Adamma Ebo offers a glimpse into Southern Baptist culture – specifically the corporate greed of megachurches and celebratory pastors.

Beyond the shallow corporate language of “diversity” and “representation”, there is something much more valuable – cultural understanding. More than simply putting Black and Brown faces in front of the camera, films that demonstrate a real understanding of the culture its portraying have real, lasting value. Adamma Ebo’s Honk for Jesus. Save Your Soul is one of those films, giving a thoughtful glimpse into Southern Baptist culture, zeroing in on the predatory nature of megachurches and the celebrity pastors who drain money from their congregations to fuel their lavish lifestyles.

It’s a very specific story, likely alien to those with no connection to the Southern Evangelical community in America, and Ebo doesn’t go out of her way to spell everything out. Despite premiering at Sundance in front of majority-white (virtual) audiences, Honk for Jesus. Save Your Soul. refuses to spoon-feed its subject matter to the incurious viewer.
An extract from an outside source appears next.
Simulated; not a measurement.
{"formula": "MgOsF6", "space_group": "R-3", "property": "refractive index and optical absorption", "method": {"name": "r²SCAN by independent particles, moved to HSE06's gap, without excitons, local fields, phonons or spin–orbit coupling", "program": "dft", "known_error": "We have no test on magnets, and in our tests on 54 other crystals with direct gaps over 1.2 eV, it missed the refractive index measured below the gap by 3% on average."}, "notes": ["Spin–orbit coupling, which is left out, may change the gap and this spectrum.", "The onsets share the error of HSE06's gap. In our one test on a magnet of a 4d or 5d metal HSE06's gap was about 2 eV wider than the measured one, and in 44 magnetic insulators of 3d metals it missed by 0.7 eV on average.", "Coordinates of k are in the reciprocal axes of the conventional cell.", "The remaining notes are on the crystal's structure and ground state.", "The magnetic orders were compared without spin–orbit coupling, which is strong on Os, and can change which is lowest.", "r²SCAN can choose the wrong magnetic order, or give one to a crystal that really has none."], "caution": "Some of these results are doubtful; see the notes after them.", "structure": {"cell": {"a": 5.058, "c": 13.794}, "sites": [["Mg", "3a", 0, 0, 0], ["Os", "3b", 0, 0, 0.5], ["F", "18f", 0.0051, 0.3766, 0.2499]], "relaxed_in": "r²SCAN", "starting_structure": "a calculated one, made by putting other elements into a structure from the Materials Project or the Crystallography Open Database and relaxing it with the learned potential PET-OMat"}, "values": {"refractive_index_at_long_wavelengths": 1.57, "electronic_permittivity": 2.46, "refractive_index_at_589_nm": 1.61, "refractive_index_at_589_nm_by_polarisation": {"across c": 1.6, "along c": 1.62}, "birefringence_at_long_wavelengths": 0.016, "birefringence_at_589_nm": 0.038, "abbe_number": null, "onset_of_direct_absorption_at_1_per_μm_eV": 2.33, "onset_above_band_gap_eV": 0.12, "onset_of_direct_absorption_at_10_per_μm_eV": 6.75, "direct_absorption_at_589_nm_per_μm": 0, "efficiency_of_an_ideal_solar_cell_0.5_μm_thick_by_direct_absorption_percent": 4.8}, "ground_state": {"method": "r²SCAN", "program": "dft", "energy_above_hull_meV_per_atom": 0, "magnetic_order": "ferromagnetic", "kind_of_order_is_decided_in_this_method": false}, "notes_on_the_results": {"notes": ["Every transition is moved up by 1.58 eV, which makes the least direct gap 2.28 eV, as in HSE06. The band gap in HSE06 is 2.21 eV, and without phonons nothing is absorbed between the two.", "The transition across r²SCAN's least direct gap, at the zone-boundary point k = (0.5, 0, 0.5), is forbidden or nearly so: its Kane energy 2|p|²/m is under 0.01 eV. No transition at that point up to 3.0 eV higher has a mean Kane energy of 1 eV.", "The polarisations' onsets lie close together: their spread, from where one reaches 1 per μm to where all do, is 0.04 eV.", "Up to 9 eV, the mean ε₂, smoothed by 0.1 eV, has peaks of 0.31 at 2.4 eV and 2.5 at 7.1 eV.", "The mean index doesn't rise from 656 nm to 486, where it is 1.59 and 1.49, so it has no Abbe number.", "Sunlight (AM1.5G) offers 10.4 mA/cm² above the band gap of 2.21 eV, of which a film 500 nm thick on a mirror, with no reflection at its front, absorbs 2.8 by direct transitions. With only the radiative loss of a perfect absorber with that gap, a film's efficiency would be 4.8%. That is as uncertain as the absorption near the edge.", "The shift exceeds the gap that it corrects, so the strength of the absorption near the edge is uncertain. Where that absorption is strong, the index is uncertain too, even at long wavelengths. In a magnet one shift for all transitions is crude, and those within an ion's own shell, which colour many such crystals, are missing. Its magnetic order, with its orbitals, has less symmetry than the given structure, and so adds to any difference between polarisations. Domains, or warmth, would average that part out. If p, d or f levels of Os form a band edge, spin–orbit coupling mixes them, which can brighten a weak or forbidden transition, though not one that parity forbids.", "The order of its spins splits polarisations that the given structure makes alike, so the spread of the onsets is unsure, and the birefringence may owe something to that order.", "The remaining notes are on the crystal's structure and ground state.", "The magnetic order is undecided, since the lowest states are too close to rank with confidence.", "A distortion to a lower symmetry strains the crystal by up to 1.2% and shifts atoms by up to 0.03 Å, which is averaged out in the structure that is given.", "Without a U, the gap in r²SCAN of a compound with moments on an open d shell can be several times too narrow.", "By the formula's charges, its Os has four 5d electrons, and in an octahedron spin–orbit coupling usually leaves such an ion with no moment (J = 0). So the real crystal may well have no moments on Os, and no order of them. In our tests K₂OsBr₆ and Ba₂YIrO₆ kept their moments even with the coupling, though both are really non-magnetic (Warzanowski et al., doi:10.1103/PhysRevB.108.125120, 2023; and Hammerath et al., arXiv:1707.06027, 2017)."]}, "run_times": {"this_property": ["HSE06 single point with band energies (8 atoms, 4×4×4 k-mesh, bands at 1 k-point, spin-polarised): 37 s on 16 vCPUs (Intel Xeon).", "r²SCAN single point with independent-particle optics (8 atoms, 448 k-points, 64 bands, k·p interpolation between the k-points, spin-polarised): 18 s on 16 vCPUs (AMD EPYC).", "r²SCAN single point with independent-particle optics (8 atoms, 448 k-points, 1 k-point for the optics, 16 empty bands, spin-polarised): 71 s on 16 vCPUs (Intel Xeon).", "Together these used 34 vCPU-minutes."]}}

Told in both mockumentary and straightforward dramatic style, Ebo’s debut feature chronicles a few days in the life of Pastor Lee-Curtis Childs (Sterling K Brown) and his wife Trinity (Regina Hall) as they plan their comeback in the wake of sexual assault allegations. The allegations are against Lee-Curtis, but most of the work involved in their rebrand falls on Trinity, nicknamed “First Lady”, who bears the brunt of her husband’s reckless and predatory behaviour. Their church, Wander the Greater Paths, is haemorrhaging followers threatening to put an end to Lee-Curtis’s career and the decadent lifestyle he and Trinity share.

From the beginning, it’s clear that Trinity is a woman at the end of her rope dealing with a man unable to see beyond his own needs and desires. She put all of her eggs in one basket, and now they’re rotten and the basket is coming apart. Making matters worse, there’s an up-and-coming church called Heaven’s House run by married pastors Shakura (Nicole Beharie) and Keon Sumpter (Conphidance) that’s been poaching their congregation.
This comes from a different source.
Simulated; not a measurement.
{"formula": "Sr2Au3Sn6", "space_group": "P-62m", "property": "orbital make-up of the electronic states", "method": {"name": "r²SCAN, with Löwdin's projections of the states", "program": "our DFT code", "known_error": "In our tests on 61 crystals, our DFT code and VASP agreed within 0.05 eV on a centre and 1 point on a share nine times in ten, but another choice of orbitals often changes a share by 10 to 60% of itself, and typically moves a centre by 0.1 eV, or by 0.3 for an early metal's d and 0.7 for a metal's p."}, "notes": ["Our DFT code projects the states on free atoms' orbitals, made orthogonal by Löwdin's method, and our own script averages over energy, so counts and shares are approximate.", "A shell's centre is the mean energy of the middle 80% of its filled states, over all its element's atoms, and its marks are the means around their 10% and 90% points. Its count includes its share of the bonds, so a formally empty shell has one too.", "Energies are from the Fermi level, and states are counted down to −12 eV, or −17 for Sn 5s and Sn 5p. A shell may have gaps between its marks, so its centre is a mean and needn't be a level. Weight in a distant band can pull a mark far out, and the centre too.", "Densities of states are of both spins, and are converged to about 5%, except beside narrow peaks and in dips. Those at the Fermi level are averaged over about 0.1 eV, so beside a steep edge they take in its tail.", "The rest of the states lies in shells that aren't named, such as most elements' outer s, or in no orbital, as between the atoms. Most metals' empty p shells aren't projected on, so their neighbours' counts and shares take in part of that weight.", "The empty d shell of Sr is projected on for the shares, and not for the counts.", "The d shell of Sr is wide enough to take in part of the neighbours' states, so its weight at the Fermi level can be too high.", "These states are calculated without spin–orbit coupling, which would split Au 5d and Sn 5p.", "The remaining notes are on the crystal's structure and ground state.", "r²SCAN puts grey tin, the reference for Sn, about 0.1 eV per atom too far below white tin, the metal (against the real difference in Mehl et al., arXiv:2010.07168). So a metal's formation energy can be about 0.1 eV too high for each Sn atom, as our fit to measured intermetallics also finds, with a wide scatter. That changes its energy above the hull only where elemental Sn is a competing phase."], "structure": {"cell": {"a": 8.435, "c": 4.829}, "sites": [["Sr", "2c", "1/3", "2/3", 0], ["Au", "3g", 0.3593, 0, 0.5], ["Sn", "3f", 0.2059, 0, 0], ["Sn", "3g", 0.6777, 0, 0.5]], "relaxed_in": "r²SCAN", "starting_structure": "a calculated one from the Alexandria database"}, "values": {"filled_shells": {"Au 5d": {"electrons_per_atom": 9.6, "centre_eV": -5.43, "lower_mark_eV": -6.4, "upper_mark_eV": -4.1}, "Sn 5s": {"electrons_per_atom": 1.6, "centre_eV": -7.43, "lower_mark_eV": -10.3, "upper_mark_eV": -2.2}, "Sn 5p": {"electrons_per_atom": 2.8, "centre_eV": -3.34, "lower_mark_eV": -7.4, "upper_mark_eV": -0.8}}, "states_at_the_fermi_level_per_eV_per_atom": 0.35, "mean_states_per_eV_per_atom_in_ranges_from_the_fermi_level": {"−1.5 to 0 eV": 0.33, "−0.3 to 0 eV": 0.29, "0 to 0.3 eV": 0.42, "0 to 1.5 eV": 0.49}, "shares_at_the_fermi_level_percent": {"Sn 5p": 52, "Sr 4d": 16, "Sn 5s": 15, "Au 5d": 7, "the rest": 10}, "states_at_the_fermi_level_per_eV_per_atom_of_its_element": {"Sr 4d": 0.31, "Au 5d": 0.093, "Sn 5s": 0.095, "Sn 5p": 0.34}}, "ground_state": {"method": "r²SCAN", "program": "our DFT code", "energy_above_hull_meV_per_atom": 77, "magnetic_order": "none"}, "notes_on_the_results": {"notes": ["Within 1.5 eV of the Fermi level the density of states, per eV and atom and averaged over about 0.1 eV, is highest (0.83) at +1.30 eV. Within 1.5 eV of the Fermi level it is lowest (0.27) at −1.20 eV."]}, "run_times": {"this_property": ["Our DFT code, r²SCAN single point with density of states, 2 runs (11 atoms, 200 k-points, 1,134-point k-mesh for the density of states): 37 to 45 s each on 16 vCPUs (AMD EPYC).", "Of these, the runs added for the analysis of the shells (methods run: r²SCAN) used 9.9 vCPU-minutes.", "Of these, the runs added for the analysis of the Fermi level (methods run: r²SCAN) used 12 vCPU-minutes.", "A calculation may also rest on runs that weren't added for it."]}}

Not only are the Sumpters young and likable they have something their elders do not – a happy marriage. The juxtaposition of the two couples pokes holes in the way our Black elders view what a good Christian relationship looks like. While the Sumpters preach together, sharing the stage equally, Trinity sits behind Lee-Curtis on stage, seen but rarely heard.

As Trinity, Hall is on another level, perfectly embodying the kind of woman who has dedicated her life to looking after a man too selfish and misogynistic to realise how much he needs her. She’s a master of the fake smile, hiding her feelings under an expensive church hat. But despite her marital struggles, Trinity is still complicit, putting her own needs ahead those of her husband’s victims. Brown rises to meet Hall, embodying the self-aggrandising hypermasculine Baptist man.